Spotlight on Corporate Cash Investment Priorities

by Michael F. Vogel, senior vice president, SunGard's wealth management business, and Vince A Tolve, vice president, SunGard’s wealth management business

Since the financial crisis of September 2008 in particular, treasurers have increasingly recognised the importance of defining and delivering on the right investment policies. The current economic and regulatory challenges have resulted in a complex cash management environment for corporations globally. One element of this is the need to define and deliver on the right investment policies. Counterparty risk has become a particular priority but with a number of credit rating downgrades, and a growing awareness that no organisation is ‘too big to fail’, companies that have developed large cash balances often struggle to find a sufficient number of counterparty banks and issuers that meet their credit requirements.

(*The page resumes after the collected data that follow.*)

MoRu₃ in P6₃/mmc
functional: r2SCAN
lattice constant a: 5.460 Å
lattice constant c: 4.328 Å
density: 11.86 g/cm³
mean distance to the nearest neighbour: 2.677 Å
shortest distance from Ru to another atom: 2.677 Å

Nb₂WCN₂ in Amm2
functional: r2SCAN
lattice constant a: 2.865 Å
lattice constant b: 2.955 Å
lattice constant c: 15.29 Å
density: 10.51 g/cm³
mean distance to the nearest neighbour: 2.198 Å
shortest distance from C to its first shell of neighbours: 2.220 Å

Sc₃In₂Al₂N₇ in R3̄m, under biaxial strain of -1% in the (0001) plane
functional: HSE06
lattice constant a: 3.088 Å
lattice constant c: 53.81 Å
density: 5.791 g/cm³
mean distance to the nearest neighbour: 2.174 Å
shortest distance from In to its first shell of neighbours: 2.256 Å
longest distance from In to its first shell of neighbours: 2.282 Å

CuIn₂AsSe₂ in I4̄m2
functional: r2SCAN
lattice constant a: 4.211 Å
lattice constant c: 17.52 Å
density: 5.623 g/cm³
mean distance to the nearest neighbour: 2.530 Å

CoNi₂ in I4/mmm
functional: r2SCAN
lattice constant a: 2.446 Å
lattice constant c: 10.58 Å
density: 9.250 g/cm³
mean distance to the nearest neighbour: 2.446 Å
shortest distance from Ni to its first shell of neighbours: 2.446 Å
longest distance from Ni to its first shell of neighbours: 2.479 Å

KSrCO₃F in P6̄m2
functional: r2SCAN
lattice constant a: 5.252 Å
lattice constant c: 4.716 Å
density: 3.032 g/cm³
mean distance to the nearest neighbour: 1.832 Å
shortest distance from K to its first shell of neighbours: 2.929 Å
longest distance from K to its first shell of neighbours: 3.032 Å
experiment: a = 5.26, c = 4.696 Å

Cu3Sn in Pm-3m
functional: PBEsol
lattice constant a: 3.814 Å
density: 9.260 g/cm³
mean distance to the nearest neighbour: 2.697 Å
mean distance from Cu to its 12 nearest neighbours: 2.697 Å
experiment: Cu3Sn (orthorhombic Cu3Ti type, Pmmn): density 8.9 g/cm³

LaYO₄ in P1, under biaxial strain of +3% in the (010) plane
functional: r2SCAN
lattice constant a: 5.734 Å
lattice constant b: 5.484 Å
lattice constant c: 6.002 Å
density: 5.497 g/cm³
mean distance to the nearest neighbour: 2.012 Å
shortest distance from Y to its first shell of neighbours: 2.202 Å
{"formula": "Mn2SrO3", "sg": "Immm", "xc": "r²SCAN+U, Reuss's bound at 300 K", "Reuss-averaged bulk modulus at 300 K from r2SCAN with a Hubbard U correction [GPa]": 107.0}
{"formula": "TiMgTeO6", "sg": "P4_2nm", "xc": "r²SCAN+U, Reuss's bound at 300 K", "Reuss-averaged bulk modulus at 300 K from r2SCAN with a Hubbard U correction [GPa]": 175.3}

Calculated properties

Q: What does GGA-PBE give for NbWO<sub>4</sub> [Cmmm] (ε<sub>biax</sub> = -1.2% in the (001) plane)?
A: The maximum distance from W to its first-shell neighbors is 2.048 Å and the (001) out-of-plane strain is 1.068 %.

Q: What does MACE-MPA-0 (machine-learned potential) give for SrMg [Pm-3m] (remark: without LO-TO splitting)?
A: The ω<sub>max</sub>(Γ) is 158 cm^-1.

The problem of finding appropriate repositories for cash is compounded by the need to maintain access to liquidity in an environment where borrowing is more difficult and expensive. Furthermore, with interest rates remaining at a historic low, treasurers and cash managers are tasked to generate a return on cash to prevent value erosion through inflation and rising prices.

To help understand investment trends and corporate treasurers’ priorities, SunGard conducted an online survey amongst treasurers globally, which attracted responses from 215 corporations. This included respondents from all regions and industries. Fifty per cent of companies were headquartered in the United States with a significant proportion of responses from other regions such as Europe and Asia. The survey aimed to understand corporates’ cash investment policies, their attitude to risk and return and consequently, their preferred cash investment instruments, both now and in the future. It also sought to explore how companies transact their investments in practice, such as using web-based portals.

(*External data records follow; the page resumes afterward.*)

Computed values

formula & space group & case & method & remark & result & experimental value \\
\hline
rhombohedral NaTlCl$_{2}$ & R$\bar{3}$m & - & PET-OMAD-S (machine-learned potential) & - & lowest optical phonon frequency at Γ (imaginary shown as negative) 57.37 cm^-1 & - \\
Ba3LuV4O12 & R-3m & - & PBE+U & - & magnetic moment 0.05 μB per atom & - \\
monoclinic Sc$_{3}$LiNa$_{2}$S$_{6}$ & P2/m & - & DFT (PBEsol) & - & mean atomic volume 17.9 Å³ per atom & - \\
trigonal AlB$_{2}$N$_{2}$P & P3m1 & - & hybrid DFT (HSE06) & - & theoretical lowest direct bandgap 2.434 eV & - \\
Ru2Co3Al5 & P-6m2 & - & DFT (PBE) & - & unit-cell edge length a 2.718 Å; unit-cell edge length c 21.46 Å; density 6.215 g/cc; average nearest-neighbor distance ⟨d$_{NN}$⟩ 2.561 Å & - \\
orthorhombic PtIrMoW & Pmm2 & - & MACE-MPA-0 (machine-learned potential) & without LO-TO splitting & highest phonon wavenumber at q = 0 (without LO–TO splitting) 184 cm^-1 & - \\
LaPd2Ga3 & P6/mmm & - & PET-OMat-S (machine-learned potential) & - & mean atomic volume 18.8 Å³ per atom & volume 18.29 Å³/atom (diffraction) \\
MoCrSi2 & P21 & +1.6% biaxial strain in the (100) plane, other dimensions held & CHGNet 0.3.0 (machine-learned potential) & - & strain energy 6.361 meV per atom; average in-plane stress (tensile positive) 4.480 GPa & - \\
monoclinic TiHfO$_{4}$ & P2$_{1}$/m & +1.2% uniaxial strain along [010] & SevenNet-l3i5+D3(BJ) (machine-learned potential) & - & mean atomic volume 10.8 Å³ per atom & - \\
Rb4Pd3Ni3S8 & C2 & - & SevenNet-0 (machine-learned potential) & - & G$_{VRH}$ 6.41 GPa; isotropic Young's modulus in the Voigt–Reuss–Hill (VRH) scheme 17.44 GPa; ν$_{H}$ 0.361; longitudinal wave velocity of the polycrystalline aggregate 2.694 km/s; transverse acoustic velocity v$_{T}$ in polycrystalline form 1.256 km/s; θ$_{D}$ from elastic constants 144.3 K & - \\
monoclinic Cd$_{4}$Te$_{3}$S & Cm & - & DFT (PBEsol) & - & mean atomic volume 31.8 Å³ per atom & - \\
Ir2GaAs & P-6m2 & - & PET-OMAD-S (machine-learned potential) & - & C$_{44}$ 97.23 GPa; ν$_{H}$ 0.386 & - \\
YI$_{3}$ & - & ultrathin sheet, on the lattice of SbI3 & DFT (PBEsol) & - & conduction-band effective mass 1.22 m₀ & - \\
cubic BaZrO3 & Pm-3m & - & DFT (PBEsol) & - & theoretical band gap 3.16 eV & band gap 4.97 eV (powder, 295 K, diffuse reflectance) \\
Mo2C & Pbcn & -1% biaxial strain in the (001) plane & DFT (LDA) & - & mean atomic volume 11.9 Å³ per atom & - \\
MgZnNBr & R3m & - & PET-OMat-S+D3(BJ) (machine-learned potential) & - & heat of formation -0.73 eV per atom & - \\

| Compound | Symmetry | System | Theory | Result |
|---|---|---|---|---|
| NiP3 | Im-3 | neutral P interstitial, 32-atom cell | GGA-PBEsol | greatest distance moved by any host atom 0.119 angstrom |
| SrCu2Sb2 (strontium copper antimonide) | P4/nmm | (1 0 0)-oriented surface, 9.1 Å film | PBEsol+D3(BJ) | E_vac − E_F 4.06 eV |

We ran DFT-r2SCAN on BaCa₂I₄Br₂ (No. 5) and found that its calculated E_gap is 4.47 eV.
Experimentally, unstrained GaN (P63mc) has a static permittivity of 9 (300 K). When hexagonal GaN (+2% biaxial strain in the (10-10) plane) is calculated with GAM, the static ε_r is 12.2.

Investment asset allocation

The most popular investment type is bank deposits, used by 67.9%, followed by money market funds, used by 48.37% of respondents. In addition, a significant proportion of companies are attracted to government securities, such as US treasuries, with 29.3% of respondents indicating that they use these instruments.

From this survey, it appears that the general inclination among corporates is to continue with their existing investment strategy, but there are some noteworthy changes. Bank deposits continue to form the mainstay of corporate investment policy, with 61.69% of respondents indicating that deposits would be extremely important in the future. However, when compared with 67.91% using them today, this is a decrease of 6.22%.